Thursday, March 04, 2004

Bangladesh: CPJ delegation on press freedom

United News of Bangladesh 

Dhaka, Mar 4, 2004 -- Home Minister Altaf Hossain Chowdhury has said that journalists enjoy unfettered press freedom here and the government attaches topmost priority to their professional safety. 

The Home Minister said this when a delegation of the New York-based Committee to Protect Journalists (CPJ) led by its Executive Director Ann Cooper called on him at his secretariat office today (Thursday). Asia Program Coordinator of CPJ Abi Wright, journalist Iqbal Athas of Sri Lanka and Andreas Harsono of Indonesia accompanied her during the call on. 

The delegation made queries about the steps taken by the present government to protect journalists at work. The Home Minister informed the visiting journalists that he had sent letters to the Deputy Commissioners and police chiefs of all the 64 districts of the country asking them to protect journalists and provide them security when they are threatened. The minister said that there was no deliberate targeting of the journalists. 

CPJ leaders also wanted to know about the progress in investigation of cases of injury and murder of journalists at various places of the country, including the southwestern region. 

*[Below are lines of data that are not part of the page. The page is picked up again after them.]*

Surrogate-model predictions

| Compound | Space group | Case | Theory | Remark | Result |
|---|---|---|---|---|---|
| ferroelectric orthorhombic HfO2 | - | indium–iron defect pair (In_Hf–Fe_i) | ML-DFT-HSE06 | shallow levels aren't counted | ε(0/-) − E_v 3.86 eV |
| alpha-Al2O3 | - | tin–nitrogen defect pair (Sn_Al–N_i) | ML-DFT-HSE06 | shallow levels aren't counted | ε(3+/2+) − E_v 0.99 eV |
| 4H-SiC | P63mc | S on C's site next to interstitial Co | ML-DFT-HSE06 | shallow levels aren't counted | ε(3+/2+) − E_v 1.33 eV |
| α-quartz SiO2 | No. 154 | cadmium–yttrium defect pair (Cd_Si–Y_Si) | ML-DFT-HSE06 | shallow levels aren't counted | ε(0/-) − E_v 2.29 eV |
| wurtzite AlN | P63mc | Be on Al's site next to Sc on Al's site | estimated DFT-HSE06 | shallow levels aren't counted | ε(0/-) − E_v 1.04 eV |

Surrogate-model predictions

{"formula": "m-HfO2", "case": "potassium interstitial beside tellurium in place of one oxygen atom", "xc": "ML-predicted HSE06", "binding energy (positive if they attract) (Te_O(0) + K_i(+1) → Te_O–K_i(+1)) [eV]": 0.29}
{"formula": "SiC", "sg": "P63mc", "case": "Mn migration by the vacancy mechanism, 4H, on C's site, paired with a vacancy of C, charge +2", "xc": "surrogate r2SCAN", "diffusion barrier [eV]": 5.07}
Estimates for ideal, clean interfaces

Formula	Method	Interface separation energy [J/m^2]
film of γ-Ni (100) on rock-salt NbN (100)	ML-predicted r2SCAN+rVV10	2.89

Surrogate-model predictions

## SiO2 (P3221), Se migration by the vacancy mechanism, α-quartz, on O's site, paired with a vacancy of O, charge 0
estimated r2SCAN results
rate-limiting migration barrier: 4.83 eV

## wurtzite GaN (P63mc), single C atom replacing N and N at a site normally held by Ga side by side
ML-HSE06 results
binding energy (positive if they attract) (between neutral defects): 3.04 eV

## 4H-SiC, complex of substitutional antimony on the carbon sublattice and a Fe_i interstitial
surrogate HSE06 results
complex binding energy with E_F at mid-gap: -0.31 eV

## ZnO, +2 state of Fe_i, wurtzite
surrogate r2SCAN results
long-range migration barrier: 0.83 eV

## wurtzite AlN, Ga_Al substitution next to a H atom at an interstitial site
ML-HSE06 results
binding energy of the pair in charge state -1: 0.06 eV

## α-Al2O3, complex of a K_Al substitution and an oxygen atom at an interstitial site
surrogate HSE06 results
complex binding energy with E_F at the conduction band's bottom: -0.44 eV

## hexagonal GeO2, Zn on the Ge sublattice paired with Si substituting for O at nearest-neighbour distance
ML-predicted HSE06 results
energy gain upon Si_O(0) + Zn_Ge(-2) → Si_O–Zn_Ge(-2): 0.7 eV

## monoclinic HfO2, interstitial N as a nearest neighbour of Sn at a site normally held by Hf
ML-HSE06 results
binding energy of the pair in charge state +2: 0.3 eV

Wherever a method is named below, the value is a machine-learned estimate of what it would give, not a calculation or measurement. Some random noise has been added.

With exchange and correlation described by ML-estimated r2SCAN, the relaxed film-substrate work of separation for an interface holding 2.00 ML of F between K(110) and Hf-ended HfB2(0001) (aluminium diboride structure) (remark: not checked against measurements) is about 0.4 J/m².
As for MoN-ended δ-MoN-type MoN(11-20) covered first with Zr impurities at 9.9e14 cm⁻² and then with Au(111) (remark: this method has passed no lab check, and failed one on pairs that react), the film-substrate work of separation (including relaxation, with the impurity remaining on the surface where it is more stable) with ML-estimated r2SCAN+rVV10 comes out at 3.83 J/m².
For the Fe(110)/bixbyite-type Sc2O3(110) interface after the addition of Mg at 0.42 monolayer coverage (remark: not checked against measurements), the relaxed adhesion energy (work per area to split the interface, minimized over which surface keeps the impurity) expected from ML-estimated r2SCAN is 1.84 J/m2.
The predicted work of separation (relaxed, with the impurity staying on whichever surface gives the lower energy) for the Sn(100)/rock salt-type ZrN(110) stack with C at 0.85 monolayer coverage between the layers (remark: not checked against measurements), using ML-estimated r2SCAN, is 0.98 J/m2.

These calculated values have been blurred a little, so none is exact

{"compound": "m-HfO2", "system": "single La atom replacing Hf directly beside the Zr-on-Hf substitution", "method": "approximate HSE06", "transition level above valence band (0/-1) [eV]": 0.39}
{"compound": "4H-SiC", "space_group": "P63mc", "system": "nearest-neighbor pair of P substituting for Si and Al replacing a Si atom", "method": "approximate HSE06", "neutral-state association energy [eV]": 2.75}
{"compound": "bixbyite In2O3", "system": "Mo on In's site next to N on O's site", "method": "approximate HSE06", "remark": "the host may rearrange around Mo_In–N_O(+4)", "+4/+2 level relative to the VBM [eV]": 0.19}
{"compound": "wurtzite GaN", "space_group": "P63mc", "system": "Ge_Ga-Mn_Ga complex", "method": "approximate HSE06", "E_B (neutral) [eV]": 2.18}
{"compound": "Hf0.5Zr0.5O2 in hafnia's polar orthorhombic form, with Hf and Zr in alternate (001) planes", "system": "La on Hf's site next to N on O's site", "method": "approximate HSE06", "pair binding energy at total charge -2 [eV]": -0.48}
{"compound": "diamond cubic Si", "space_group": "Fd-3m", "system": "1NN complex of Zn substituting for Si with N on the Si sublattice", "method": "approximate HSE06", "binding energy (positive if they attract) (N_Si(0) + Zn_Si(-1) → N_Si–Zn_Si(-1)) [eV]": 1.96}
{"compound": "α-Al2O3", "system": "C_O-Zr_Al complex", "method": "approximate HSE06", "remark": "C_O–Zr_Al(+4) may not be converged; the host may rearrange around C_O–Zr_Al(+4)", "energy lowering upon pairing, C_O(+3) + Zr_Al(+1) → C_O–Zr_Al(+4) [eV]": -0.89}
{"compound": "monoclinic ZrO2", "system": "Cl_O-Ge_Zr complex", "method": "approximate HSE06", "remark": "Cl_O–Ge_Zr(+5) may not be converged; the host may rearrange around Cl_O–Ge_Zr(+5)", "transition level above valence band (+5/+1) [eV]": 0.08}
Machine-learning estimates, not calculations

- 3C-SiC, complex of the Na_i defect and the Si vacancy at nearest-neighbour separation: estimated HSE06 reaction energy gain for v_Si(-1) + Na_i(+1) → v_Si–Na_i(0) 1.87 eV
Surrogate-model predictions

estimated r²SCAN+rVV10 gives a film of LaMg(111) on SmRh(110) a work of separation of 2.15 J/m².
estimated r²SCAN+rVV10 gives Rh(001) on SrSnO3(001) (orthorhombic perovskite structure) (remark: this method failed a lab check: a work of adhesion's change between two substrates) a work of separation of 2.34 J/m².
estimated r²SCAN+rVV10 predicts that F-43m TiPtGe(110) on Fm-3m Mg2Sn(110) has a work of separation of 2.01 J/m².
estimated r²SCAN+rVV10 gives a film of Sr$_3$GaN$_3$(0001) on BiI$_3$(0001) a work of separation of 0.49 J/m².
estimated r²SCAN+rVV10 gives I-4 ZnIn2Se4(100) on I-42d AgAlS2(101) a work of separation of 0.67 J/m².
estimated r²SCAN+rVV10 gives Cmcm ZrGe2(010) on I4/mmm MoSi2(001) a work of separation of 2.87 J/m².
estimated r²SCAN+rVV10 gives P4/mmm FePt(100) on Fm-3m Co2MnSi(110) a work of separation of 4.19 J/m².
estimated r²SCAN+rVV10 gives Fm-3m NiSi2(111) on P63/mcm Sc5Si3(0001) a work of separation of 2.67 J/m².
estimated r²SCAN+rVV10 predicts that RuAl(110) on a HfGeO$_4$(001) substrate (remark: this method failed a lab check: a work of adhesion's change between two substrates) has a work of separation of 1.55 J/m².
estimated r²SCAN+rVV10 gives a film of Nb$_3$Te(110) on Sr$_2$SnS$_4$(100) (remark: this method failed a lab check: work of separation) a work of separation of 2.28 J/m².
estimated r²SCAN+rVV10 predicts that a film of SrRuO$_3$(010) on InTe(100) has a work of separation of 1.24 J/m².
estimated r²SCAN+rVV10 predicts that Fm-3m PbSe(111) on Cmce LaOS(110) has a work of separation of 0.9 J/m².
Machine-learning estimates, not calculations

Al2O3 (R-3c), Br_O bound to a nearest-neighbour O vacancy [+1], corundum / estimated r2SCAN / diffusion barrier: 4.6 eV
cubic Y2O3 (Ia-3), substitutional Nb on the Y site adjacent to one N atom in an interstitial position / estimated HSE06 / complex binding energy, Nb_Y(+2) + N_i(-1) → Nb_Y–N_i(+1): 1.53 eV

Machine-learning estimates, not calculations

At the estimated r2SCAN+rVV10 level, tetragonal YSi$_2$(001) grown on rhombohedral LaCuO$_2$(01$\bar{1}$2) (remark: this method failed a lab check: work of separation) shows an interfacial work of separation of 1.18 J/m2.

Machine-learning estimates, not calculations

At the surrogate HSE level, the carbon-vacancy pair (C(i)–V(O)) in monoclinic ZrO2 shows a binding energy (positive if they attract) (v_O(+2) + C_i(+4) → v_O–C_i(+6)) of -1.08 eV.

Estimates for ideal, clean interfaces

Calculations on 413 MAX phase AlTi4N3 (0001) on 4H SiC (0001)B with surrogate r2SCAN+rVV10 (remark: this method failed a lab check: work of separation) yield a work of separation of 6.14 J/m².
Calculations on hexagonal MoC (10-10) on hexagonal MoP (10-10) with surrogate r2SCAN+rVV10 yield a work of separation of 2.76 J/m².
With surrogate r2SCAN+rVV10, we obtain for Pm-3n Mo3Si(100) on Fm-3m LaBi(100) a work of separation of 2.32 J/m².
Calculations on TaN (10-10) [P-6m2] on cubic ZrRu (100) with surrogate r2SCAN+rVV10 yield a work of separation of 3.91 J/m².
Calculations on FeSi-type PdGa (100) on tetragonal MoB (001) with surrogate r2SCAN+rVV10 yield a work of separation of 3 J/m².
With surrogate r2SCAN+rVV10, we obtain for Cm AlGa3N4(010) [wurtzite (11-20)] on Pna21 MgSiN2(010) a work of separation of 4.61 J/m².
With surrogate r2SCAN+rVV10, we obtain for cubic YPd3 (110) on trirutile-type Bi2MgO6 (110) (remark: this method failed a lab check: work of separation) a work of separation of 4.61 J/m².
Calculations on R-3m Y2C(10-14) on P42/nmc HfO2(001) with surrogate r2SCAN+rVV10 (remark: this method failed a lab check: work of separation) yield a work of separation of 1.96 J/m².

The Home minister said that the government was pursuing the cases with utmost seriousness and most of these cases have been brought under the purview of the Monitoring Cell of the Ministry of Home Affairs. 

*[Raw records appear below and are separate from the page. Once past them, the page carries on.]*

Estimated by a model fitted to DFT

compound, symmetry, case, functional, remark, result
4H-SiC, -, scandium in place of one silicon atom paired with tin on the carbon site, estimated HSE06, -, defect-pair binding energy for Sc_Si(0) + Sn_C(+2) → Sc_Si–Sn_C(+2) 1.42 eV
C, Fd-3m, complex of a beryllium atom occupying a carbon site and substitutional iron on the carbon sublattice, ML-HSE06, shallow levels aren't counted, E_C − ε(+1/0) 3.81 eV
polar orthorhombic HfO2, -, K on Hf's site next to interstitial K, ML-HSE06, -, binding energy associated with K_Hf(0) + K_i(+1) → K_Hf–K_i(+1) 0.53 eV
TiC, Fm-3m, "H_Ti-V_Ti pair, rock-salt", ML-estimated r2SCAN, -, hopping barrier for long-range diffusion 3.91 eV
wurtzite GaN, P63mc, nearest-neighbour configuration of Sc at a site normally held by Ga and an interstitial Fe atom, surrogate HSE06, -, binding energy (positive if they attract) (between neutral defects) 0.34 eV
zinc-blende GaAs, F-43m, Na_i interstitial paired with a sodium atom at an interstitial site, estimated HSE06, -, binding energy (positive if they attract) (Na_i(+1) + Na_i(+1) + 2 e⁻ → Na_i–Na_i(0)) -0.11 eV
BN, F-43m, Mo_B substitution paired with tin in place of one boron atom, ML-HSE06, shallow levels aren't counted, ε(+1/0) above the valence band maximum 4.11 eV
2H-MoS2, P63/mmc, nearest-neighbour pair of Be on the Mo sublattice and a vacancy on the S sublattice, ML-estimated HSE06, shallow levels aren't counted, thermodynamic charge transition level (-2/-3) from the valence band 1.33 eV
Al2O3, C2/m, "+3 state of P on interstitial sites, θ-phase", ML-r2SCAN, -, migration energy 1.85 eV
monoclinic Ga2O3, -, nearest-neighbour configuration of one Sc atom in place of a host Ga atom and the F interstitial, ML-estimated HSE06, -, binding energy (attraction positive) for Sc_Ga(0) + F_i(+1) → Sc_Ga–F_i(+1) 0.38 eV
zinc-blende GaP, -, Zr replacing a Ga atom paired with Zr in place of one Ga atom, ML-HSE06, -, pair binding energy (Zr_Ga(0) + Zr_Ga(+1) → Zr_Ga–Zr_Ga(+1)) 0.28 eV
ZrO2, -, "interstitial Sb atom with charge +1, monoclinic", ML-predicted HSE06, -, migration enthalpy 2.18 eV
zinc-blende ZnSe, F-43m, one Hf atom in place of a host Zn atom next to Ca substituting for Zn, ML-HSE06, shallow levels aren't counted, transition level above valence band (+1/0) 2.13 eV
bixbyite Y2O3, -, nearest-neighbor pair of substitutional Sr on the Y sublattice and Ca substituting for Y, ML-HSE06, -, "energy lowering upon pairing, Ca_Y(0) + Sr_Y(-1) → Ca_Y–Sr_Y(-1) 0.24 eV"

"There is no delay in investigation and prosecution of cases, but the decisions of the courts are beyond the jurisdiction of the government," Altaf Hossain Chowdhury pointed out. 

As for the injuries suffered by journalists during agitation programmes, the minister said, "It is the responsibility of the police force to protect the lives and properties of the general public. But police cannot help if anybody is caught in the melee during police action." 

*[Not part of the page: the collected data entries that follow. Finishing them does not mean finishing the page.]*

Estimates for ideal, clean interfaces

| Compound | Method | Remark | Work of separation W<sub>sep</sub> [J/m²] |
|---|---|---|---|
| Pm-3m YMg(100) on R-3m Ca2AsI(10-14) | ML-r²SCAN+rVV10 | this method failed a lab check: work of separation | 0.87 |
| hexagonal TaB<sub>2</sub>(10-11) grown on rhombohedral BaTiF<sub>6</sub>(11-20) | ML-r²SCAN+rVV10 | this method failed a lab check: work of separation | 0.48 |
| hexagonal Li<sub>3</sub>N(10-10) grown on monoclinic HfSe<sub>3</sub>(001) | ML-r²SCAN+rVV10 | - | 0.83 |
| rhombohedral PtTe(0001) grown on orthorhombic SrZnO<sub>2</sub>(001) | ML-r²SCAN+rVV10 | this method failed a lab check: work of separation | 0.65 |
| orthorhombic Hf<sub>3</sub>AlN(001) grown on hexagonal Nb<sub>3</sub>S<sub>4</sub>(10-10) | ML-r²SCAN+rVV10 | - | 2.14 |
| cubic LiZn(110) grown on cubic Cu<sub>3</sub>TaS<sub>4</sub>(110) | ML-r²SCAN+rVV10 | this method failed a lab check: work of separation | 1.18 |
| hexagonal Ti<sub>3</sub>Al(0001) grown on monoclinic NbTe<sub>2</sub>(20-1) | ML-r²SCAN+rVV10 | - | 1.82 |
| orthorhombic Ni<sub>3</sub>B(010) grown on hexagonal Nb<sub>3</sub>S<sub>4</sub>(11-20) | ML-r²SCAN+rVV10 | - | 2.54 |
| Pm-3m Ca3PN(110) on Fddd Sc2Te3(001) | ML-r²SCAN+rVV10 | - | 1.25 |
| Pnnm RuSb2(110) on P63/mmc WSe2(0001) | ML-r²SCAN+rVV10 | - | 0.33 |
| rhombohedral Y<sub>2</sub>C(0001) grown on cubic SnF<sub>3</sub>(111) | ML-r²SCAN+rVV10 | this method failed a lab check: work of separation | 4.39 |
| cubic SiGe(110) grown on cubic Ge(100) | ML-r²SCAN+rVV10 | - | 1.89 |
| hexagonal Nb<sub>2</sub>GaC(0001) grown on cubic CaTe(100) | ML-r²SCAN+rVV10 | this method failed a lab check: work of separation | 1.46 |
| Pnma PtSi(101) on Fm-3m Pt(110) | ML-r²SCAN+rVV10 | - | 4.19 |
| cubic Co(111) grown on hexagonal Tl(10-10) | ML-r²SCAN+rVV10 | - | 2.04 |
| cubic YPt<sub>2</sub>(100) grown on cubic Si(100) | ML-r²SCAN+rVV10 | this method failed a lab check: work of separation | 3.31 |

Machine-learning estimates, not calculations

La(111) on HfSiO4(101) (zircon structure)
functional: ML-r2SCAN+rVV10
remark: this method failed a lab check: a work of adhesion's change between two substrates
ideal work of separation (W_sep): 1.9 J m⁻²

YAg(110) on a TbZn(111) substrate
functional: ML-r2SCAN+rVV10
separation work: 2.2 J m⁻²

Fm-3m Pb(111) on Im-3m Na(110)
functional: ML-r2SCAN+rVV10
separation work: 0.8 J m⁻²

Pnma Ni2Ge(100) on I4/mmm Mn2Au(001)
functional: ML-r2SCAN+rVV10
separation work: 3.2 J m⁻²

Surrogate-model predictions

* calcium cyanamide (11-20) [R-3m]/iron diphosphide (101) [Pnnm] junction: ML-estimated r2SCAN+rVV10 work of separation 0.87 J/m²
* Al3Sc(111)/CuAl2-type ditantalum boride (101): ML-estimated r2SCAN+rVV10 (remark: this method has passed no lab check, and failed one on pairs that react) work of separation 3.73 J/m²
* P213 CoSi(111) on P-3m1 MgCl2(0001): ML-estimated r2SCAN+rVV10 (remark: this method failed a lab check: work of separation) work of separation 0.67 J/m²
* thallium bismuth telluride (10-14) [R-3m]/YNiSb(100) [F-43m] junction: ML-estimated r2SCAN+rVV10 work of separation 1.59 J/m²
* rubidium hexachloroplumbate (110) [Fm-3m]/zinc thioaluminate (110) [Fd-3m] junction: ML-estimated r2SCAN+rVV10 work of separation 0.64 J/m²
* CuAu(101) [P4/mmm]/antimony triiodide (0001) [R-3] junction: ML-estimated r2SCAN+rVV10 (remark: this method failed a lab check: work of separation) work of separation 0.59 J/m²
* Ti3AlC(100) [Pm-3m]/palladium diarsenide (100) [Pa-3] junction: ML-estimated r2SCAN+rVV10 work of separation 2.97 J/m²
* terbium monotelluride (100) [Fm-3m]/CoSn(0001) [P6/mmm] junction: ML-estimated r2SCAN+rVV10 work of separation 1.87 J/m²
* Cu2CdSiSe4(010) [Pmn21]/sodium yttrium sulfide (0001) [R-3m] junction: ML-estimated r2SCAN+rVV10 work of separation 0.39 J/m²
* magnesium stannide (110) [Fm-3m]/ruthenium monosilicide (100) [P213] junction: ML-estimated r2SCAN+rVV10 work of separation 2.03 J/m²
* Ti2AlN(0001) [P63/mmc]/molybdenum disilicide (110) [I4/mmm] junction: ML-estimated r2SCAN+rVV10 work of separation 5.06 J/m²
* YGe(001) [Cmcm]/barium stannate (110) [Pm-3m] junction: ML-estimated r2SCAN+rVV10 (remark: this method failed a lab check: work of separation) work of separation 2.13 J/m²
* Pmc21 AlGaN2(010) [wurtzite (10-10)] on Cmcm CaPtO3(010): ML-estimated r2SCAN+rVV10 work of separation 1.21 J/m²
* ruthenium dioxide (100) [P42/mnm]/PbTi3O7(100) [P21/m] junction: ML-estimated r2SCAN+rVV10 (remark: this method failed a lab check: work of separation) work of separation 0.51 J/m²
* dimolybdenum carbide (111) [Pbcn]/strontium(10-10) [P63/mmc] junction: ML-estimated r2SCAN+rVV10 work of separation 2.26 J/m²
* rhodium(110) [Fm-3m]/SRO(100) [Pnma] junction: ML-estimated r2SCAN+rVV10 work of separation 2.59 J/m²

The Home Minister also noted that many people were engaged in unethical, criminal and political activities in the guise of journalists, especially in the countryside district areas and they often face backlash as a consequence of their activities. 

"So, differentiation should be made between these people and those who face threats or harassments while actually engaged in the profession of journalism," he mentioned. The minister elaborated on the structure and functions of the law enforcement agencies in the country.